Support extremely flexible list datatype declarations
Is your feature request related to a problem?
Writing datatypes in Daft today happens in a few places:
- UDF return types (
return_dtype=...) - .apply return types (
.apply(..., return_dtype=...)) - Casting (
.cast(...)) - Type hinting (
.read_parquet(schema=...))
(I might have missed a few places)
However, writing exact Daft types is quite verbose:
from daft import DataType
@daft.udf(return_dtype=DataType.float64())
def f():
...
To fix this, we allowed some mapping of Python types to Daft types:
from daft import DataType
@daft.udf(return_dtype=DataType.float64())
def f():
...
This also works for struct types, using Python dicts:
from daft import DataType
@daft.udf(return_dtype={"foo": DataType.float64()})
def f():
...
However, lists don't work! Thus building a highly complex type such as a list-of-list-of-struct-of-list is highly verbose:
from daft import DataType
@daft.udf(return_dtype=DataType.list(DataType.list(DataType.struct({"foo": DataType.list(float)}))))
def f():
...
Describe the solution you'd like
Here is a proposal, which looks quite Pythonic, but I'm not aware of any other library that does this which is maybe a bit concerning.
@daft.udf(return_dtype=[[{"foo": [float, ...]}, ...], ...])

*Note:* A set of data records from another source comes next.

Relaxed structures: SrCaAsI

One point defect at a time was put into SrCaAsI: Ca vacancy; Sr vacancy. The perfect cell has 32 atoms. Its lattice was held, and the atoms relaxed.

SrCaAsI (Pmm2), relaxed in r2SCAN (VASP):
{"group": "Pmm2", "cell": {"a": 4.886, "b": 4.979, "c": 7.346}, "sites": [["As", "1b", 0, 0.5, 0.6996], ["Ca", "1d", 0.5, 0.5, 0.8839], ["I", "1c", 0.5, 0, 0.1683], ["Sr", "1a", 0, 0, 0.4843]]}

A neutral Ca vacancy in SrCaAsI (Pmm2), 32-atom cell, relaxed in r2SCAN (VASP):
{"group": "Fmm2", "cell": {"a": 19.542, "b": 19.914, "c": 14.692}, "sites": [["As", "8d", 0.0652, 0, 0.1109], ["As", "8d", 0.2425, 0, 0.5313], ["As", "16e", 0.1264, 0.2427, 0.09], ["Ca", "4a", 0, 0, 0.2783], ["Ca", "8b", 0.25, 0.25, 0.1855], ["Ca", "8c", 0, 0.2461, 0.1844], ["Ca", "8d", 0.1994, 0, 0.2023], ["I", "8c", 0, 0.1306, 0.387], ["I", "8c", 0, 0.1312, 0.8315], ["I", "16e", 0.2496, 0.1267, 0.8174], ["Sr", "16e", 0.1277, 0.1115, 0.9894], ["Sr", "16e", 0.1515, 0.1245, 0.5052]]}

A neutral Sr vacancy in SrCaAsI (Pmm2), 32-atom cell, relaxed in r2SCAN (VASP):
{"group": "Fmm2", "cell": {"a": 19.542, "b": 19.914, "c": 14.692}, "sites": [["As", "8c", 0, 0.0647, 0.3594], ["As", "8c", 0, 0.1477, 0.8305], ["As", "16e", 0.2238, 0.1273, 0.3439], ["Ca", "16e", 0.1195, 0.1165, 0.4724], ["Ca", "16e", 0.1362, 0.1315, 0.9145], ["I", "8d", 0.1198, 0, 0.037], ["I", "8d", 0.1358, 0, 0.6179], ["I", "16e", 0.117, 0.2415, 0.0825], ["Sr", "4a", 0, 0, 0.7582], ["Sr", "8b", 0.25, 0.25, 0.2331], ["Sr", "8c", 0, 0.2118, 0.2523], ["Sr", "8d", 0.1491, 0, 0.2656]]}

A neutral Sr vacancy in SrCaAsI (Pmm2), 32-atom cell, relaxed in PBEsol (VASP):
{"group": "Fmm2", "cell": {"a": 19.328, "b": 19.632, "c": 14.584}, "sites": [["As", "8c", 0, 0.0649, 0.3586], ["As", "8c", 0, 0.1484, 0.8321], ["As", "16e", 0.2214, 0.1281, 0.3432], ["Ca", "16e", 0.1183, 0.1165, 0.4737], ["Ca", "16e", 0.1375, 0.1335, 0.9139], ["I", "8d", 0.1206, 0, 0.034], ["I", "8d", 0.1349, 0, 0.6198], ["I", "16e", 0.1155, 0.241, 0.0831], ["Sr", "4a", 0, 0, 0.7618], ["Sr", "8b", 0.25, 0.25, 0.23], ["Sr", "8c", 0, 0.2103, 0.2542], ["Sr", "8d", 0.1465, 0, 0.2645]]}
Relaxed structures: P21/c NdS2(100) on Fd-3m Ge(100)

1 cell of NdS2(100) on 2 of Ge(100), with [010] along [011]; the film is strained by −0.4% and −0.9% in the plane and +0.5% along its normal. The learned potential PET-MAD placed the film on the substrate, for up to three pairs of terminations. DFT then relaxed up to 6 Å on each side of the interface, with the rest of the substrate held and the rest of the film rigid, and the same atoms of each slab alone.

The interface (32 Ge, 4 H, 12 Nd and 24 S atoms), relaxed in r2SCAN+rVV10:
72
Lattice="4.0008 0 0 0 8.0016 0 0 0 60.48" pbc="T T F"
H 1.194 2.016 6.9
H 2.812 2.007 6.905
H 1.194 6.016 6.9
H 2.812 6.008 6.905
Ge 0.005 2.009 7.844
Ge 0.005 6.01 7.844
Ge 0.003 0.008 9.222
Ge 0.003 4.009 9.222
Ge 2.004 0.005 10.631
Ge 2.004 4.005 10.631
Ge 2.001 2.005 12.052
Ge 2.001 6.005 12.052
Ge 0 2 13.469
Ge 0 6.001 13.469
Ge 0 0 14.883
Ge 0 4.001 14.883
Ge 2 0 16.297
Ge 2 4.001 16.297
Ge 2 2 17.712
Ge 2 6.001 17.712
Ge 0 2 19.127
Ge 0 6.001 19.127
Ge 0 0 20.541
Ge 0 4.001 20.541
Ge 2 0 21.956
Ge 2 4.001 21.956
Ge 2 2 23.37
Ge 2 6.001 23.37
Ge 3.994 2.028 24.798
Ge 3.996 6.031 24.797
Ge 0.032 0.033 26.228
Ge 0.037 4.036 26.22
Ge 2.031 0.052 27.689
Ge 2.039 4.065 27.676
Ge 1.295 2.068 28.969
Ge 1.244 6.056 28.968
S 2.52 1.552 31.026
S 2.437 5.545 31.032
Nd 0.339 7.478 31.742
Nd 0.607 3.472 31.788
S 0.802 1.464 34.014
S 2.795 3.74 33.968
S 0.05 5.477 34.004
S 2.069 7.74 33.968
Nd 2.576 1.654 36.234
Nd 2.283 5.655 36.235
S 0.469 3.621 36.988
S 0.388 7.621 36.989
S 2.464 1.601 39.144
S 2.393 5.602 39.145
Nd 0.576 3.569 39.897
Nd 0.281 7.57 39.899
S 2.795 3.768 42.12
S 2.066 7.77 42.119
S 0.798 1.456 42.153
S 0.063 5.454 42.155
Nd 2.576 1.657 44.376
Nd 2.283 5.658 44.377
S 0.469 3.623 45.13
S 0.388 7.623 45.13
S 2.464 1.603 47.285
S 2.393 5.604 47.287
Nd 0.576 3.571 48.039
Nd 0.281 7.572 48.04
S 2.808 3.744 50.318
S 2.054 7.747 50.316
S 0.811 1.459 50.35
S 0.048 5.457 50.351
Nd 2.589 1.641 52.604
Nd 2.272 5.643 52.607
S 0.489 3.597 53.449
S 0.371 7.596 53.451

The strained slab of P21/c NdS2(100) alone (12 Nd and 24 S atoms), relaxed in r2SCAN+rVV10:
36
Lattice="4.0008 0 0 0 8.0016 0 0 0 35.84" pbc="T T F"
S 2.472 1.712 6.712
S 2.33 5.713 6.711
Nd 0.583 3.646 7.562
Nd 0.219 7.646 7.562
S 0.766 1.576 9.799
S 2.784 3.841 9.757
S 0.036 5.577 9.799
S 2.019 7.841 9.757
Nd 2.549 1.745 12.018
Nd 2.256 5.746 12.019
S 0.443 3.711 12.772
S 0.361 7.711 12.773
S 2.437 1.691 14.927
S 2.366 5.692 14.929
Nd 0.549 3.659 15.681
Nd 0.254 7.66 15.682
S 0.771 1.546 17.936
S 2.768 3.859 17.904
S 0.036 5.544 17.939
S 2.039 7.861 17.902
Nd 2.549 1.747 20.159
Nd 2.256 5.749 20.16
S 0.443 3.714 20.913
S 0.361 7.714 20.914
S 2.437 1.694 23.069
S 2.366 5.695 23.07
Nd 0.549 3.662 23.822
Nd 0.254 7.663 23.824
S 0.784 1.549 26.134
S 2.781 3.835 26.102
S 0.021 5.547 26.134
S 2.027 7.837 26.1
Nd 2.562 1.732 28.387
Nd 2.244 5.734 28.39
S 0.462 3.687 29.232
S 0.344 7.687 29.235

Relaxed structures: ScAlO3

One point defect at a time was put into ScAlO3: Al vacancy; Sc-on-Al antisite. The perfect cell has 40 atoms. Its lattice was held, and the atoms relaxed.

A neutral Al vacancy in ScAlO3 (R3c), 40-atom cell, spin-polarized, relaxed in PBE (VASP):
{"group": "R3", "cell": {"a": 10.223, "c": 13.325}, "sites": [["Al", "3a", 0, 0, 0.3539], ["Al", "9b", 0.1657, 0.8318, 0.1829], ["Al", "9b", 0.1679, 0.8305, 0.687], ["O", "9b", 0.0047, 0.8091, 0.5885], ["O", "9b", 0.005, 0.3119, 0.5834], ["O", "9b", 0.0079, 0.6969, 0.0908], ["O", "9b", 0.0101, 0.1933, 0.0836], ["O", "9b", 0.0259, 0.173, 0.7493], ["O", "9b", 0.0265, 0.8665, 0.2553], ["O", "9b", 0.1656, 0.7008, 0.5894], ["O", "9b", 0.1745, 0.0307, 0.4211], ["Sc", "3a", 0, 0, 0.1374], ["Sc", "3a", 0, 0, 0.6586], ["Sc", "9b", 0.1675, 0.339, 0.9674], ["Sc", "9b", 0.1679, 0.3401, 0.4675]]}

A neutral Sc-on-Al antisite in ScAlO3 (R3c), 40-atom cell, relaxed in PBE (VASP):
{"group": "R3", "cell": {"a": 10.223, "c": 13.325}, "sites": [["Al", "3a", 0, 0, 0.3511], ["Al", "9b", 0.0004, 0.5004, 0.3511], ["Al", "9b", 0.0008, 0.5002, 0.8518], ["O", "9b", 0.0044, 0.8112, 0.5877], ["O", "9b", 0.0056, 0.6961, 0.0904], ["O", "9b", 0.0081, 0.3137, 0.5852], ["O", "9b", 0.0085, 0.1958, 0.0868], ["O", "9b", 0.0179, 0.1642, 0.749], ["O", "9b", 0.0263, 0.8663, 0.2562], ["O", "9b", 0.1734, 0.0329, 0.4217], ["O", "9b", 0.1773, 0.698, 0.5912], ["Sc", "3a", 0, 0, 0.1359], ["Sc", "3a", 0, 0, 0.6325], ["Sc", "3a", 0, 0, 0.8534], ["Sc", "9b", 0.0057, 0.5033, 0.1347], ["Sc", "9b", 0.1685, 0.831, 0.97]]}

Relaxed structures: Ge2SiN4

Biaxial strain was applied to Ge2SiN4 in the (001) plane. Positive strain is tensile. Indices refer to the conventional cell of the ordered crystal (Cc). On the cubic axes of the simpler crystal in which Si and Ge aren't told apart, (001) is of the type {110}. The atoms and the rest of the lattice relaxed, so that the only stress is the imposed one.

Ge2SiN4 (Cc), -2.4% biaxial strain in the (001) plane, relaxed in PBEsol (VASP):
{"group": "Cc", "cell": {"a": 6.567, "b": 9.222, "c": 5.8, "beta": 124.41}, "sites": [["Ge", "4a", 0.062, 0.3098, 0.6235], ["Ge", "4a", 0.2509, 0.3757, 0.255], ["N", "4a", 0.0387, 0.0244, 0.0129], ["N", "4a", 0.1975, 0.2404, 0.4441], ["N", "4a", 0.2715, 0.2786, 0.9968], ["N", "4a", 0.4911, 0.0012, 0.5439], ["Si", "4a", 0.1882, 0.0583, 0.3737]]}

Ge2SiN4 (Cc), -1.2% biaxial strain in the (001) plane, relaxed in PBEsol (VASP):
{"group": "Cc", "cell": {"a": 6.648, "b": 9.335, "c": 5.793, "beta": 124.92}, "sites": [["Ge", "4a", 0.0598, 0.3109, 0.6202], ["Ge", "4a", 0.2521, 0.3754, 0.255], ["N", "4a", 0.0403, 0.025, 0.0125], ["N", "4a", 0.1949, 0.2408, 0.4417], ["N", "4a", 0.2731, 0.2792, 0.9964], ["N", "4a", 0.4909, 0.0019, 0.5483], ["Si", "4a", 0.1889, 0.0592, 0.3758]]}

Ge2SiN4 (Cc), +1.2% biaxial strain in the (001) plane, relaxed in PBEsol (VASP):
{"group": "Cc", "cell": {"a": 6.809, "b": 9.562, "c": 5.781, "beta": 125.95}, "sites": [["Ge", "4a", 0.2463, 0.1251, 0.2449], ["Ge", "4a", 0.4441, 0.1877, 0.8858], ["N", "4a", 0.0092, 0.497, 0.9439], ["N", "4a", 0.2238, 0.2197, 0.5038], ["N", "4a", 0.3097, 0.2591, 0.0627], ["N", "4a", 0.4572, 0.4741, 0.4884], ["Si", "4a", 0.3097, 0.4396, 0.1205]]}

Ge2SiN4 (Cc), +2.4% biaxial strain in the (001) plane, relaxed in PBEsol (VASP):
{"group": "Cc", "cell": {"a": 6.89, "b": 9.675, "c": 5.777, "beta": 126.47}, "sites": [["Ge", "4a", 0.2459, 0.1253, 0.245], ["Ge", "4a", 0.4458, 0.1872, 0.8885], ["N", "4a", 0.0091, 0.4966, 0.9402], ["N", "4a", 0.2223, 0.2193, 0.5037], ["N", "4a", 0.3118, 0.2591, 0.0649], ["N", "4a", 0.4562, 0.4738, 0.4889], ["Si", "4a", 0.309, 0.4393, 0.1189]]}

Ge2SiN4 (Cc), +2.4% biaxial strain in the (001) plane, other dimensions held, relaxed in PBEsol (VASP):
{"group": "Cc", "cell": {"a": 6.89, "b": 9.675, "c": 5.833, "beta": 126.08}, "sites": [["Ge", "4a", 0.2466, 0.1252, 0.2453], ["Ge", "4a", 0.4442, 0.1877, 0.8858], ["N", "4a", 0.0094, 0.497, 0.9405], ["N", "4a", 0.2217, 0.2181, 0.5036], ["N", "4a", 0.313, 0.2592, 0.066], ["N", "4a", 0.4555, 0.4727, 0.4884], ["Si", "4a", 0.3095, 0.4395, 0.1203]]}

In Python, there is the Ellipsis singleton. The above is completely valid Python, and expresses the same types as the highly verbose datatype variant, while remaining relatively readable. Look at this, it's beautiful!
@daft.udf(return_dtype={
"bboxes": [[float, 4], ...], # fixed size syntax
"objects": [str, ...],
"image": [[[DataType.int8(), ...], ...], 3], # mix and match for specific datatypes
"metadata": dict[str, int], # map type
})
Describe alternatives you've considered
No response
Additional Context
No response
Would you like to implement a fix?
No
"metadata": dict[str, int], # map type
@jaychia how would you expect one to distinguish between a struct and a map type?
I think struct and map types are fairly different
dict[str, int] # map type
{"foo": int, "bar": str} # struct type
Maps can have any number of keys/values, but they must strictly adhere to the specified type. Structs have a strict set of keys only.